Local Volunteer Recounts September 11th Experience

By: Tina Stein
By: Tina Stein

No matter what year it is, John Lawrence says September 11th will always bring back all sorts of feelings and memories.

"I still remember those images very clearly."

Just a few months after the Twin Towers fell, Lawrence flew out to Staten Island to serve as a site supervisor for the Salvation Army. Staten Island is where crews sorted through the debris that was shipped by barge from Ground Zero.

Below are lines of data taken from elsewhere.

Computed values

With r2SCAN meta-GGA, we obtain for MgAg3ZnGa (space group P21/m) a plasma frequency of 5.97 eV, a r.m.s. Fermi speed of 9.48 ×10⁵ m/s, a ρλ of 14.1 ×10⁻¹⁶ Ω m², an ω_p,min of 5.39 eV, a Drude plasma energy (maximum over directions) of 6.61 eV and a resistivity × MFP along the best axis of 12.5 ×10⁻¹⁶ Ω m².

With r2SCAN meta-GGA, we obtain for FeCo6Pt (space group C2/m) an on-site magnetic moment m_Fe of 2.94 Bohr magnetons and an on-site magnetic moment m_Pt of 0.41 Bohr magnetons.

With r2SCAN+rVV10 shifted to the HSE06 gap, we obtain for KSrVSe4 (space group P21/m) a calculated absorption onset relative to the band gap of 0.32 eV, an E_onset (direct absorption, α = 10/μm) of 2.24 eV, a direct-transition absorption coefficient α(589 nm) of 0.41 per μm and an ideal solar cell efficiency for a 0.5 μm thick absorber with direct absorption only of 17.1 %.

With r2SCAN meta-GGA, we obtain for Ca6Si2O (space group P21/c) a formation energy relative to the convex hull of 67 meV atom⁻¹, a crystal binding energy relative to isolated atoms of 3.77 eV/atom and a mass per unit volume of 2.32 g/cc.

With r2SCAN+U, we obtain for SrZnMn(PO4)2 (space group P-1) a d ln M/d ln V of 0.04 and a bulk modulus (K) of 81.3 GPa.

With r2SCAN meta-GGA, we obtain for SrMg4Cu2 (space group P42/mnm) a ⟨q_Bader⟩(Sr) of 1.32 e, a ⟨q_Bader⟩(Mg) of 1.12 e and a ⟨q_Bader⟩(Cu) of -2.90 e.

Calculations on BaCuO2 (space group Cmcm) with HSE06 hybrid DFT yield a size of the largest magnetic moment inside any copper atomic sphere of 0.65 Bohr magnetons.

With r2SCAN meta-GGA, we obtain for Sc3PdGa (space group Cmcm) a Sc 3d PDOS per atom integrated over occupied states of 1.8, a Sc 3d-band center vs. E_F (occupied states) of -1.68 eV, a Pd 4d PDOS per atom integrated over occupied states of 9.3, a Pd 4d-band center vs. E_F (occupied states) of -3.56 eV, a Ga 4s PDOS per atom integrated over occupied states of 1.3 and a Ga 4s-band center vs. E_F (occupied states) of -6.56 eV.

With r2SCAN meta-GGA, we obtain for Y8As4PS3 (space group R-3m) a P 3p-band center vs. E_F (occupied states) of -3.32 eV, a S 3p PDOS per atom integrated over occupied states of 4.7 and a S 3p-band center vs. E_F (occupied states) of -5.19 eV.

Calculations on C24H24Cl2CuN8O10 (space group P-1) with r2SCAN+rVV10 yield a Bader volume averaged over Cu sites of 9.7 Å³, a Bader volume averaged over C sites of 10.0 Å³, a Bader volume averaged over O sites of 16.7 Å³, a Bader volume averaged over N sites of 12.6 Å³, a Bader volume averaged over H sites of 5.6 Å³ and a Bader volume averaged over Cl sites of 5.6 Å³.

Calculations on C14H16CdI2N4O2 (space group C2/c) with r2SCAN+rVV10 yield a Bader volume averaged over N sites of 14.2 Å³, a Bader volume averaged over H sites of 6.0 Å³, a Bader volume averaged over Cd sites of 20.4 Å³, a Bader volume averaged over C sites of 9.4 Å³, a Bader volume averaged over O sites of 17.7 Å³ and a Bader volume averaged over I sites of 52.7 Å³.

Calculations on Ti6In2CO (space group Fm-3m) with r2SCAN meta-GGA yield a Ti 3d PDOS per atom integrated over occupied states of 2.9, a Ti 3d-band center vs. E_F (occupied states) of -1.94 eV, an In 5s PDOS per atom integrated over occupied states of 1.2, an In 5s-band center vs. E_F (occupied states) of -6.79 eV, an In 5p PDOS per atom integrated over occupied states of 2.7 and an In 5p-band center vs. E_F (occupied states) of -2.73 eV.

Calculations on PdAg2Au4 (space group Cmmm) with r2SCAN meta-GGA yield a Fermi-level density of states g(E_F) in the presence of SOC of 0.33 per eV per atom.

Calculations on Ag2ICl2 (space group Immm) with r2SCAN+rVV10 yield a DOS at E_F of 0.39 per eV per atom.

With r2SCAN meta-GGA, we obtain for Hf2Ir2Au (space group P4/mbm) a reflectance at 450 nm of 46 %, a reflectance at 550 nm of 51 %, a reflectance at 633 nm of 51 % and a reflectance at 650 nm of 51 %.

Calculations on ZrNiAl (space group P-62m) with r2SCAN meta-GGA yield an E_form of -0.7 eV/atom.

DFT results

1. orthorhombic Nb2 Rh3 (No. 71): r2SCAN meta-GGA electronic DOS in a window of about ±0.2 eV centered on the Fermi energy 0.852 states/eV per atom
2. triclinic Cd2 Ga2 Sn3 (No. 2): DFT (PBEsol) (remark: without LO-TO splitting) highest Γ-point phonon frequency 140 1/cm
3. cubic Ba2 Li1 O6 Ru1 (No. 225): DFT (PBEsol) electronic DOS in a window of about ±0.2 eV centered on the Fermi energy 0.537 states/eV per atom, arithmetic mean of the Voigt and Reuss shear moduli 49.81 GPa, E<sub>Hill</sub> 127.6 GPa, VRH Poisson's ratio 0.281, longitudinal wave velocity of the polycrystalline aggregate 5.111 km/s, aggregate shear-wave velocity V<sub>S</sub> 2.822 km/s
4. HgCd7S6Se2 (P3m1): PET-OMat-S (machine-learned potential) (remark: without LO-TO splitting) highest Γ-point phonon frequency 279 1/cm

DFT results

Task: estimate the GGA-PBE result for the (11-20) rhombohedral HfZrCN surface (R3m, no. 160) (4.9 Å thick film) (remark: doubtful: it includes the strain energy of another functional's geometry).
Answer: surface energy 3.3 J/m2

This debris included plane wreckage and body remains, which left Lawrence with some shocking last impressions.

"The only way they were able to identify one of the victims was his hip replacement, his stainless steel hip replacement," he says.

Reports show many of those working on Ground Zero immediately after the attacks are now having problems breathing. So just to be safe, Lawrence is taking part in a study to make sure he doesn't develop those problems as well.

"I have no problems myself and the people that were there later that got the proper breathing equipment protection and followed the rules. I don't think we'll have any problems."

Lawrence keeps in touch with fellow aftermath workers. Every September 11th, emails are exchanged, reminding them how lucky they are to be on this side of the attacks.

Every six months, Lawrence fills out a questionnaire on his mental and physical health. He also receives statistics on those who've developed respiratory problems such as asthma. So far, Lawrence says no one he worked with on Staten Island claims to have gotten sick.